Something I’ve been doing for the past couple weeks on the BASS is storing the Grid Engine configuration in Subversion. This allows me to do cool stuff like diff’ing and rolling back to previous configurations.
The Script
#!/bin/bash
# Configuration values
SGE_ROOT=/usr/share/gridengine
SGE_CELL=default
SVN_URL=file:///home/user/subversion
SVN_IMPORT_DIR=gridconfig
SVN_LOAD=/usr/share/doc/subversion-1.4.2/svn_load_dirs.pl
# The real work
TMPD=`mktemp -d`
source $SGE_ROOT/$SGE_CELL/common/settings.sh
$SGE_ROOT/util/upgrade_modules/save_sge_config.sh $TMPD
find $TMPD -name accounting -exec rm -v {} \;
sed -i "/^load_values/d" $TMPD/execution/*
$SVN_LOAD -no_user_input $SVN_URL $SVN_IMPORT_DIR $TMPD
rm -fr $TMPD
Run this regularly from cron to enable the real power that I’ll discuss below.
Explanation
Lines 4-8 define configuration variables used later on.
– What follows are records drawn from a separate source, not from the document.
Rough figures, taken from calculations and perturbed at random.

For the complex formed by a missing zinc atom and interstitial hydrogen in zinc-blende ZnS (F-43m), the metastable E(0/-1) - E_VBM at the approximate HSE level of theory is about 0.58 eV.
For reference, the approximate HSE metastable E(+1/0) - E_VBM for C on O's site next to Sn on Hf's site in monoclinic HfO2 (P21/c) is about 3.38 eV.
Turning to a missing gallium atom in monoclinic gallium oxide (remark: v_Ga(+1) can rearrange into a lower defect; the host may rearrange around v_Ga(+1); v_Ga can rearrange into a lower defect), the approximate HSE metastable E(+1/0) - E_VBM amounts to about 1.91 eV.
For the complex formed by a silicon antisite on the carbon site and interstitial oxygen in 4H-silicon carbide (P6₃mc) (remark: the host may rearrange around Si_C–O_i(+4); Si_C–O_i(+4) may not be converged), approximate HSE gives the metastable E(+4/+3) - E_VBM as about 0.6 eV.
The metastable E(+8/+7) - E_VBM obtained with approximate r²SCAN for the complex formed by a sulfur atom occupying an oxygen lattice site and a missing oxygen atom in monoclinic hafnium oxide (P2₁/c) (remark: S_O–v_O(+8) is lower with its parts further apart; S_O–v_O(+8) has rearranged away from the named sites; S_O–v_O(+8) may not be converged; the host may rearrange around S_O–v_O(+8); a level of S_O–v_O may be missing) is -0.4 eV.
For the complex formed by a fluorine atom occupying an oxygen lattice site and interstitial hydrogen in monoclinic zirconia, approximate r²SCAN gives the metastable E(+1/0) - E_VBM as about 1.97 eV.
The value we adopt for the approximate r²SCAN metastable E(+2/+1) - E_VBM of F on O's site next to Y on Sn's site in α-SnO (P4/nmm) (remark: F_O–Y_Sn(+2) has rearranged away from the named sites) is -0.11 eV.
Question: For Ba on Hf's site next to C on O's site in monoclinic HfO2 (P21/c), what is the metastable E(-3/-4) - E_VBM in approximate HSE? Answer: 4.11 eV.
Calculated results with some random noise added

[approximate HSE06] c-Si, P_Si-Zn_Si complex: binding energy with pair and constituents neutral = 1.76 eV
[approximate r2SCAN] GeO2 (P3121), Pt interstitial [+2], α-quartz: migration enthalpy (along [0 0 1]) = 1 eV
[approximate HSE06] monoclinic HfO2, Ti_Hf substitution beside fluorine on the oxygen site: ε(+1/0) referenced to the valence band edge = 3.58 eV
[approximate HSE06] wurtzite GaN, single N interstitial adjacent to In occupying one Ga site: pair binding energy for a Fermi level at the valence band's top = -0.07 eV
[approximate HSE06] wurtzite ZnO (P63mc), Mg_Zn-S_O complex (remark: the host may rearrange around S_O(+2)): binding energy of the complex formed via Mg_Zn(0) + S_O(+2) → Mg_Zn–S_O(+2) = -0.27 eV
[approximate HSE06] HfSiO4 (I41/amd), substitutional Si on the Hf site adjacent to P on the Si sublattice: pair binding energy for a Fermi level at mid-gap = 0.68 eV
[approximate HSE06] bulk hexagonal BN, single Si atom replacing B immediately neighbouring Mg substituting for B: neutral complex dissociation energy = 3.51 eV
[approximate HSE06] β-Si3N4, substitutional O on the N site and the N monovacancy on neighbouring sites (remark: O_N–v_N(-2) has rearranged away from the named sites; the host may rearrange around O_N–v_N(-3)): transition level below conduction band (-2/-3) = 1.3 eV
[approximate HSE06] orthorhombic Si2N2O, complex of a C_N substitution and the nitrogen vacancy (remark: C_N–v_N can rearrange into a lower defect; v_N(0) can rearrange into a lower defect; v_N can rearrange into a lower defect): binding energy for C_N(-1) + v_N(0) → C_N–v_N(-1) = 0.56 eV
[approximate HSE06] α-Al2O3 (R-3c), F on O's site next to a vacancy of O: binding energy at E_F = the valence band's top = -0.48 eV
[approximate HSE06] bixbyite Y2O3, Zr on Y's site next to interstitial O: binding energy (positive if they attract) (Zr_Y(+1) + O_i(-2) → Zr_Y–O_i(-1)) = 1 eV
[approximate HSE06] zinc-blende ZnTe, V_Te-V_Te complex (remark: v_Te–v_Te can rearrange into a lower defect; v_Te can rearrange into a lower defect): fixed-charge binding energy for v_Te(0) + v_Te(+2) → v_Te–v_Te(+2) = 0.59 eV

Estimates for ideal, clean interfaces

compound, functional, remark, work per unit area to separate the interface into two free surfaces [J/m^2]
Cmc21 MoP2(010) on Pm-3m CsHgF3(110), surrogate r²SCAN+rVV10, this method failed a lab check: work of separation, 1.1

Machine-learning estimates, not calculations

{"compound": "ZrSiSe(001)/NdRhO3(100)", "method": "ML-r2SCAN+rVV10", "remark": "this method failed a lab check: work of separation", "W_sep [J m-2]": 0.82}
{"compound": "Pm-3n Nb3Te(110) on Fm-3m Na2S(110)", "method": "ML-r2SCAN+rVV10", "remark": "this method failed a lab check: work of separation", "W_sep [J m-2]": 1.33}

Rough figures, taken from calculations and perturbed at random.

In approximate r²SCAN+rVV10, the work of separation per unit area associated with R-3m NaTlO2(10-14) on Fd-3m Si(111) is 3.17 J m-2.
This section concerns Pd₅B₂(100) on a SnWO₄(010) substrate (remark: this method failed a lab check: work of separation), whose work of separation per unit area in approximate r²SCAN+rVV10 is 1.0 J m-2.
For a system consisting of Cd(0001) on a NbB(010) (CrB structure) substrate, the approximate r²SCAN+rVV10 interface separation energy is about 2.62 J m-2.
The table lists the approximate r²SCAN+rVV10 work of separation per unit area for Fm-3m ScS(100) on I41md NbAs(001) as about 2.8 J m-2.
Applied to Ag(001) on a KBr(001) (rock salt structure) substrate (remark: this method failed a lab check: a work of adhesion's change between two substrates), approximate r²SCAN+rVV10 gives the interface separation energy as about 0.20 J m-2.
Method: approximate r²SCAN+rVV10; property: work of separation per unit area; structure: I4/mmm ZrH2(101) on Ia-3 Lu2O3(110) (remark: this method failed a lab check: work of separation); value: about 0.94 J m-2.
With exchange and correlation described by approximate r²SCAN+rVV10, the work of separation per unit area for BeS(100) on a ZnWO₄(010) substrate is about 1.82 J m-2.
The approximate r²SCAN+rVV10 prediction for the work of separation per unit area of TaO₂(100) on a RuAs₂(010) substrate (remark: this method failed a lab check: work of separation) is about 0.57 J m-2.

The SGE_* variables might already be defined for your shell. If not, you know what they should be. SVN_URL is the URL of the Subversion repository you’d like to store the configuration in. It should have already been created using svnadmin create <dir>. SVN_IMPORT_DIR is the name of the directory in your repository that will store the configuration information. The real magic of this script comes from svn_load_dirs.pl, which comes with Subversion. Provide the path to it in the SVN_LOAD variable.
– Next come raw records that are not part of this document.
These calculated values have been blurred a little, so none is exact

Within approximate r2SCAN, Mn migration by the interstitial mechanism in ZrO2 [P21/c] (monoclinic, charge +3, unpaired electrons: 4) is found to have an energy barrier for diffusion (excluding formation) (along [1 0 1]) of 2.69 eV.
In_Cd with a neighbouring V_Cd [-1] in CdTe (zinc-blende) was studied in approximate r2SCAN, where its migration energy (in all three dimensions) equals 1.52 eV.
Within approximate r2SCAN, vacancy-mediated Se_As (V_As partner), q = +2 in GaAs (zinc-blende) (remark: The guest and the vacancy have formal charges of one sign, so they may repel, and be kept together only by the definition) is found to have a rate-limiting migration barrier (in all three dimensions) of 2.25 eV.
Vacancy-assisted Y on Hf sites (with V_Hf), q = -5 in HfO2 (polar orthorhombic) was studied in approximate HSE06 (remark: The r2SCAN search in the smaller supercell gave a path whose top lies 0.7 eV above this path's highest saddle in that same cell; The guest and the vacancy have formal charges of one sign, so they may repel, and be kept together only by the definition), where its migration barrier (along [0 0 1]) equals 2.03 eV.
Ni substituting Zn and migrating via a Zn vacancy in charge state -2 in ZnTe (zinc-blende, unpaired electrons: 2) was studied in approximate r2SCAN, where its migration barrier (in all three dimensions) equals 0.79 eV.
Within approximate r2SCAN, interstitial antimony diffusion in Al2O3 [C2/m] (θ-phase, charge +5) is found to have an activation energy for migration (along [0 1 0]) of 2.47 eV.
Within approximate r2SCAN, La-site Mg with an adjacent La vacancy [-4] in La2O3 [P-3m1] (hexagonal) (remark: The guest and the vacancy have formal charges of one sign, so they may repel, and be kept together only by the definition) is found to have a migration barrier (within the (0 0 1) plane) of 1.47 eV.
Within approximate HSE06, Hf_Sn with a neighbouring V_Sn in charge state -4 in rutile SnO2 (remark: r2SCAN's barrier changed by -0.36 eV from the smaller supercell to the larger, so it may not be converged in the cell's size) is found to have a migration enthalpy (along [0 0 1]) of 3.76 eV.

Estimates for ideal, clean interfaces

We ran ML-r2SCAN+rVV10 on a tetragonal TiAlN<sub>2</sub> (001) [rock salt (100)]/rhombohedral Sb (0001) stack and found that its work of separation (WoS) is 0.9 J m⁻². We ran ML-r2SCAN+rVV10 on a L12 Ni<sub>3</sub>Si (111)/hexagonal V<sub>2</sub>AlC (0001) stack and found that its work of separation (WoS) is 5.5 J m⁻². We ran ML-r2SCAN+rVV10 on TiAl (101) deposited on Si<sub>2</sub>N<sub>2</sub>O (010) (remark: this method failed its lab check) and found that its interfacial cleavage energy is 2.6 J m⁻². When a fcc Pb (111)/rhombohedral LiRhO<sub>2</sub> (10-14) stack is calculated with ML-r2SCAN+rVV10 (remark: this method failed a lab check: work of separation), the work of separation (WoS) is 1.4 J m⁻².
Estimated by a model fitted to DFT

According to ML-predicted r2SCAN+rVV10, P42/mnm IrO2(100) on Immm V3B4(001) has a work of separation (WoS) of 5.3 J/m^2.

At the ML-predicted r2SCAN+rVV10 level, SrMg(110) (Pm-3m) grown on ZrSiS(001) (P4/nmm) shows a work of separation (WoS) of 1.18 J/m^2.

According to ML-predicted r2SCAN+rVV10, Rh(111) (Fm-3m) grown on BaS(100) (Fm-3m) (remark: this method failed a lab check: work of separation) has a work of separation (WoS) of 1.38 J/m^2.

According to ML-predicted r2SCAN+rVV10, a film of Au(001) on TiSi(210) (remark: this method has passed no lab check, and failed one on pairs that react) has an interfacial cleavage energy of 2.48 J/m^2.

Lines 11-13 setup the SGE environment and dump the current configuration to a temporary directory. The save_sge_config.sh script comes with Grid Engine and is a gem. It writes the grid configuration to a directory structure. It’s worthwhile to run it on your own and browse the output.
Lines 14 and 15 do some post-processing on the dumped configuration. In particular, the accounting file is deleted because in our case, it’s huge and dynamic, so I don’t want to store multiple copies of it in the repository. Another piece of dynamic information is the load_values for each execution host. These will change each time you run the script and don’t provide any useful historical information that you can’t get in better form from Ganglia, so I get rid of them. One last piece of dynamic information is the backup_date file which contains the date and time that save_sge_config.sh. I like to keep this around because it provides some context, but you could also delete that file here.
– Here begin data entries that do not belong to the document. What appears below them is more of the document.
Surrogate-model predictions

| formula | method | remark | work of separation W_sep [J m⁻²] |
|---|---|---|---|
| Fd-3m ZrMo2(110)/P-3m1 TiSe2(0001) interface | estimated r²SCAN+rVV10 | - | 2.43 |
| Pm-3m NdCd(100) on Fm-3m Co2FeSi(100) | estimated r²SCAN+rVV10 | - | 3.87 |
| Pm-3m TiTc(111)/Fm-3m YB12(111) interface | estimated r²SCAN+rVV10 | - | 5.26 |
| P6_3/m Si3N4(10-10)/Pm-3m TlBr(110) interface | estimated r²SCAN+rVV10 | - | 1.02 |
| Pnnm NiSb2(010)/I4_1md NbAs(103) interface | estimated r²SCAN+rVV10 | - | 1.27 |
| P2_13 FeSi(100)/P-3m1 Tm2O2S(0001) interface | estimated r²SCAN+rVV10 | - | 1.73 |
| I4/mmm Pt2Si(101)/P4_2/mnm Ti2N(110) interface | estimated r²SCAN+rVV10 | - | 4.55 |
| K(110) on a NaF(110) substrate | estimated r²SCAN+rVV10 | this method failed a lab check: a work of adhesion's change between two substrates | 0.44 |
| Pnnm FeP2(101)/Fd-3m Si(100) interface | estimated r²SCAN+rVV10 | - | 2.43 |
| I4/mmm In(101) on P4mm PbTiO3(100) | estimated r²SCAN+rVV10 | this method failed a lab check: work of separation | 0.65 |
| P63/m Nb3Se4(11-20) on I4/mmm In(101) | estimated r²SCAN+rVV10 | - | 0.76 |
| Im-3m Ir3Ge7(110)/F-43m GaSb(110) interface | estimated r²SCAN+rVV10 | this method failed a lab check: work of separation | 1.59 |
| Pmmn TaNi3(001) on Fm-3m Ac(100) | estimated r²SCAN+rVV10 | - | 3.26 |
| Pt(001) on V2C(111) (ζ-Fe2N structure) | estimated r²SCAN+rVV10 | this method has passed no lab check, and failed one on pairs that react | 4.84 |
| Pnma Ir2Si(001) on P21/c NdPO4(010) | estimated r²SCAN+rVV10 | this method failed a lab check: work of separation | 0.83 |
| P6/mmm MgB2(10-11)/I4/mcm Pt3Ge(211) interface | estimated r²SCAN+rVV10 | - | 2.97 |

Estimates for ideal, clean interfaces

Within ML-estimated r2SCAN+rVV10, I41/amd Sn(100) on P-3m1 NiTe2(0001) is found to have a work per unit area to separate the interface into two free surfaces of 0.66 J m⁻².
the Hf2S(0001)/Co2MnSi(111) interface was studied in ML-estimated r2SCAN+rVV10, where its work per unit area to separate the interface into two free surfaces equals 4.61 J m⁻².
the TiSi2(010) [Fddd]/YPd3(100) interface was studied in ML-estimated r2SCAN+rVV10, where its work per unit area to separate the interface into two free surfaces equals 3.59 J m⁻².
Within ML-estimated r2SCAN+rVV10, the Na(110)/Ta3AlC2(0001) interface is found to have a work per unit area to separate the interface into two free surfaces of 1.42 J m⁻².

With the configuration gathered, line 17 simply calls svn_load_dirs.pl to load it into Subversion. A commit message in the form of ‘Load /tmp/sakfjaskfj into gridconfig.’ is attached to the import.
Cool stuff
Now that all the configuration information is stored in Subversion, the world is our oyster. We can use any of the normal Subversion tools to learn more about the configuration.
Finding out what’s changed
By using svn diff, you can find out what’s changed between different dates. For example, here are the changes that I made between October 2nd and 3rd:
user@host ~$ svn diff file:///home/user/subversion/gridconfig -r {2009-10-02}:{2009-10-03}
Index: backup_date
============================================
--- backup_date (revision 177)
+++ backup_date (revision 181)
@@ -1 +1 @@
-2009-10-01_00:10:01
+2009-10-02_00:10:01
Index: usersets/superusers
============================================
--- usersets/superusers (revision 177)
+++ usersets/superusers (revision 181)
@@ -2,4 +2,4 @@
type ACL
fshare 0
oticket 0
-entries johnny
+entries johnny,billy
You’ll notice the backup_date is there, as I mentioned previously. Additionally, you’ll notice I added billy to the superusers userset. Good to know.
WebSVN
WebSVN is an online Subversion repository browser. Set it up correctly to point at your new gridconfig repository and you can get the same diff information as before through your browser.
Rollback your grid configuration
Did something go horribly wrong with your configuration? Rollback to a previous version using the load_sge_config.sh that also comes with Grid Engine and is located in $SGE_ROOT/util/upgrade_modules. Simply checkout the version of the repository you want to load and pass it to load_sge_config.sh. If you do this successfully, let me know. So far we haven’t had any catestrophic configuration changes.
Something else?
If you manage to do something else interesting with your versioned configuration information, leave a comment below or send me a message.
Update: Fixed a typo in the code with the $TMPD variable.

what’s the difference between $TMPDIR vs. $TMPD
Typo! I’ve just fixed it. Thanks for the heads up.